# Document segment:
□ □ □

This morning I saw a man dying on the street. The birds were singing. He was creeping over the dusty road. In between the vomiting of blood, he was screaming for help.
Nobody answered. Everything just continued. It was like watching a movie and as if I was the only person who saw this man in deep pain. Struggling for his life in a battle he couldn’t win.
People were passing by. Rickshaws made a detour while honking loudly. Life went on and in the same time it passed away.
In one last final spasm he reached out to the world around him. In vain.
His head fell on the ground. Beaten. His dirty hair drenched in the pool of blood that occurred underneath his face.
The birds were singing. The people passed by. On the background the loud signal of an approaching train.
For a moment I couldn’t breathe. Time stood still and I was struck by the essence of life, watching this scenario from the backseat of a car. This dead body that blocked the road did obviously not amuse the driver.
“Why is nobody doing anything?” I yelled to the driver. He looked at me, a bit confused. “Mam, this man isn’t worth anything. He’s from a lower caste, mam.” Followed by the typical Indian nod. “No!” I screamed. “We can’t leave this man like this. We have to do something!” He sent me a smile through the back mirror. “Mam,” and he nodded. “Leave it. This is life. Accept it.”

□ □ □

# Task:
In the account of a man dying on the street, from where was the narrator watching the scene?

# Available data:
□ □ □

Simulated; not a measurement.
{"formula": "BaSeF", "space_group": "C2/m", "property": "band gap", "method": {"name": "HSE06, without phonons or spin–orbit coupling, but for the values that name the coupling", "program": "dft", "known_error": "In our tests on 150 semiconductors to which it gave 1 to 4 eV, HSE06 missed the measured gap by 0.3 eV on average, and was up to about 1 eV too narrow in ionic ones."}, "notes": ["HSE06's band edges were sought on its k-mesh, at points where the ground state's bands lie at or near their edges, and where its own levels pointed to a narrower gap. So a place that symmetry doesn't fix is usually taken from those bands, and is only rough.", "Coordinates of k are in the reciprocal axes of the conventional cell."], "values": {"band_gap_eV": 2.94, "gap_type": "indirect", "valence_top_at": "near k = (0.52, 0, 0.15)", "conduction_bottom_at": "near k = (0.62, 0, −0.39)", "least_direct_gap_eV": 2.98, "least_direct_gap_at": "near k = (0.62, 0, −0.39)", "band_gap_with_spin_orbit_eV": 2.92}, "structure": {"cell": {"a": 6.273, "b": 6.371, "c": 7.453, "beta": 103.78}, "sites": [["Ba", "4i", 0.2073, 0, 0.8008], ["Se", "4i", 0.348, 0, 0.3702], ["F", "4g", 0, 0.238, 0]], "relaxed_in": "r²SCAN+rVV10", "starting_structure": "a calculated one, made by putting other elements into a structure from the Materials Project or the Crystallography Open Database and relaxing it with the learned potential PET-OMat"}, "ground_state": {"method": "r²SCAN+rVV10", "program": "dft", "energy_above_hull_meV_per_atom": 0, "band_gap_eV": 2.15, "magnetic_order": "none"}, "notes_on_the_results": {"notes": ["The gap with spin–orbit coupling is HSE06's, less the 0.02 eV that the coupling takes from the gap in r²SCAN on this structure."]}, "run_times": {"this_property": ["HSE06 single point with band energies (6 atoms, 75 k-points, bands at 8 k-points): 17 s on 16 vCPUs (Intel Xeon).", "r²SCAN single point, 2 runs (6 atoms): 6 s (75 k-points) and 12 s (300 k-points) on 4 vCPUs (AMD EPYC).", "r²SCAN single point with band energies, 3 runs (6 atoms, 75 k-points): from 7 s (bands at 31 k-points) to 14 s (bands at 151 k-points) on 4 vCPUs (AMD EPYC), summing to 30 s.", "r²SCAN+SOC single point with band energies (6 atoms, 75 k-points, with a search for the band edges over many further k-points): 8 s on 16 vCPUs (AMD EPYC).", "Together these used 9.9 vCPU-minutes.", "Of these, the runs added for a study of the band edges with spin–orbit coupling (methods run: r²SCAN, r²SCAN+SOC) used 5.3 vCPU-minutes.", "A calculation may also rest on runs that weren't added for it."]}}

□ □ □

# Exercise output:
From the backseat of a car.